Phone numbers are very difficult to verify as their format can be dramatically different for various countries. Length, allowed starting numbers, reserved blocks, short codes and more make it very difficult to parse and verify a number is valid. When you receive a phone number input, does the number include the country code, an international dialing prefix, a national dialing prefix, an extension number, a special code like 411 or 911, or a special carrier command like *69 or 1157.

Just displaying phone numbers from around the world can be tricky as the groupings of numbers is different, such as in the US: (213) 555-1234 or the UK: (0)20 1234 5678. In addition, some countries have multiple formats! In Spain you can write a number like: 123 456 789 or 123 45 67 89.

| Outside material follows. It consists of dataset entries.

Estimates, from a fitted model

Table. ML-estimated atomic volume Ω [Å³].
Ba3Ga6Fe2, 24
YZr6Se8, 22
K4NbC2Br4O2, 26
La2O7Cl8, 22
Ti2Mn3O9, 10.7
HoP2Pt, 17.5
WNa2SO6, 13.9
VSbPH6C2O5, 10.6
Li2CaAs2O7, 12.4
Zn6Nd2Si3 (space group P-62m), 18.1
Ag2SiHgS4, 22
Pt2InMg, 16.3
TmCsO2, 18.0
Au5Al2, 16.3
V4Er4O11, 11.2
CeP5, 21
Lu2MnSn6, 23
Nb2NaReO6, 11.6
CoCu2Ba2F12, 13.3
EuH9Se2O12 (space group P2_1/c), 10.8
CoRhP2HPbO9 (space group P-1), 11.6
BaIn2H2, 21
La6Si4RuS16Br5, 25
Fe0.03Cr1.97O3, 9.6
CoAgF7, 13.3
EuKNCl3O3, 20
Ca2Sc2Si4CO16, 12.1
Nb0.5CoSb1.5O6, 11.3
Y0.95Ba0.05Si2, 18.7
CeCsS5H, 25
V5H4INO, 11.1
InSr3O4F, 15.6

{"compound": "amorphous Hf0.6Nb0.4O1.6N0.4 on 4H-SiC", "method": "ML-r2SCAN with hybrid band edges", "remark": "a learned potential made the glass; this method failed a lab check", "conduction band offset (Hf0.6Nb0.4O1.6N0.4 relative to 4H-SiC) [eV]": -0.4}
{"compound": "Pt9SiP20", "space_group": "P21/c", "system": "(110) surface", "method": "ML-r2SCAN+rVV10", "γ_surf [J/m2]": 1.8}
{"compound": "ZnCrPa2O8", "space_group": "C2/m", "system": "Zn on Cr's site", "method": "ML-r2SCAN+rVV10 with HSE06 band edges", "remark": "further charges may be stable", "(0/-1) level relative to the valence band maximum [eV]": 0.7}
{"compound": "MgSrB2O5", "space_group": "Pbca", "system": "point defect N_O", "method": "ML-r2SCAN with HSE06 band edges", "remark": "further charges may be stable", "(0/-1) level relative to the valence band maximum [eV]": 2.7}
{"compound": "amorphous Fe4Se76Te20", "method": "ML-r2SCAN+rVV10", "remark": "a learned potential made the glass", "formation energy per atom (E_form) [eV/atom]": 0.1}
{"compound": "film of Au(001) on NbSi2(0001)", "method": "ML-r2SCAN+rVV10", "remark": "this method failed a lab check", "interfacial work of separation [J/m2]": 2.8}
{"compound": "InSbO4", "space_group": "P2_1/c", "system": "point defect In_Sb", "method": "ML-DD-RSH-CAM", "remark": "further charges may be stable", "(0/-1) level relative to the valence band maximum [eV]": 1.6}
{"compound": "Hf5ScN3", "space_group": "C2/m", "system": "point defect Vac_N^{×}, N-rich growth conditions", "method": "ML-r²SCAN", "formation energy [eV]": 4.3}
{"compound": "face-centered cubic Sr", "system": "Co in dilute solid solution", "method": "ML-r²SCAN", "ΔH_sol (elemental solute reference) [eV]": 1.4}
{"compound": "Ti3Ga on GaN(000-1)", "method": "ML-r2SCAN with HSE06 band edges", "remark": "this method failed a lab check", "electron Schottky barrier [eV]": 0.3}
{"compound": "Si(110) contacted by SrVO3", "method": "ML-r²SCAN", "interfacial energy [J/m2]": -2.4}
{"compound": "Fe4Zr5Th4Ge9(100) slab", "space_group": "I4/mmm", "method": "ML-RPBE", "DFT (RPBE) adsorption energy for H* [eV]": -0.9}
{"compound": "AlNa5KAs3(1-10) slab", "space_group": "P-1", "system": "from the bulk band edges", "method": "ML-r²SCAN", "valence band maximum below the vacuum level [eV]": 2.6}
{"compound": "Hf2Y2O7/InAlAs2", "method": "ML-r2SCAN with hybrid band edges", "remark": "a learned potential made the glass; this method failed a lab check", "conduction band offset (Hf2Y2O7 relative to InAlAs2) [eV]": 1.9}
{"compound": "amorphous ScTaO4 on InP", "method": "ML-r2SCAN with hybrid band edges", "remark": "a learned potential made the glass; this method failed a lab check", "conduction band offset (ScTaO4 relative to InP) [eV]": 2.3}
{"compound": "Co5Nb4Ti15Sb8", "space_group": "R3m", "method": "ML-r²SCAN", "B_0 [GPa]": 143}
{"compound": "Er3O2F5(102) slab", "space_group": "Pnma", "method": "ML-r²SCAN", "remark": "4f levels left out", "valence band maximum below the vacuum level [eV]": 6.9}
{"compound": "B20H20I2P8", "space_group": "Pccn", "method": "ML-r2SCAN+rVV10", "electron effective mass m* [m_0]": 2.7}
{"compound": "MoSrON2", "space_group": "Pmc2_1", "method": "ML-r²SCAN", "static ε_r": 32}
{"compound": "KSb3O4Br2", "space_group": "Amm2", "method": "ML-r²SCAN", "hole effective mass [m_0]": 1.3}
{"compound": "Y3Cl7", "space_group": "Pna2_1", "method": "ML-r2SCAN+rVV10", "electron effective mass m* [m_0]": 3}
{"compound": "Sc6Sb5S", "space_group": "C2/m", "system": "(111) surface", "method": "an ML model of the study of adsorption in HSE06+D4 (starting from r2SCAN+rVV10's structures)", "hydrogen adsorption energy E_ads at the HSE06-D4 level [eV]": 0.2}
{"compound": "La3Os3O11", "space_group": "P4/n", "system": "Os and La on each other's sites, charge: 0", "method": "ML-r²SCAN", "E_f (close antisite pair) [eV]": 4.3}
{"compound": "CuLa3O6", "space_group": "Cmc2_1", "method": "ML-r²SCAN", "electron effective mass m* [m_0]": 11}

Even the “country code” is mislabeled as 20 countries around North America share the same country code (thanks to the North American Numbering Plan.

How are we supposed to handle, verify, query, and work with this diverse pool of numbers that conforms to very few rules?

The E.164 Standard Format

You’ve probably run into a similar issue when working with date and timezones in your career as a developer. Date input can be just as varied as the phone number system and timezones add a unique wrinkle when outputing and comparing dates. This has (arguably) been solved with a standardized format ISO 8601, which unambiguously organizes dates and times with all the necessary localization information in a easily human readable and machine parseable format.

E.164 does that for phone numbers. It defines a simple format for unambiguously storing phone numbers in an easily readable string. The string starts with a + sign, followed by the country code and the “subscriber” number which is the phone number without any context prefixes such as local dialing codes, international dialing codes or formatting.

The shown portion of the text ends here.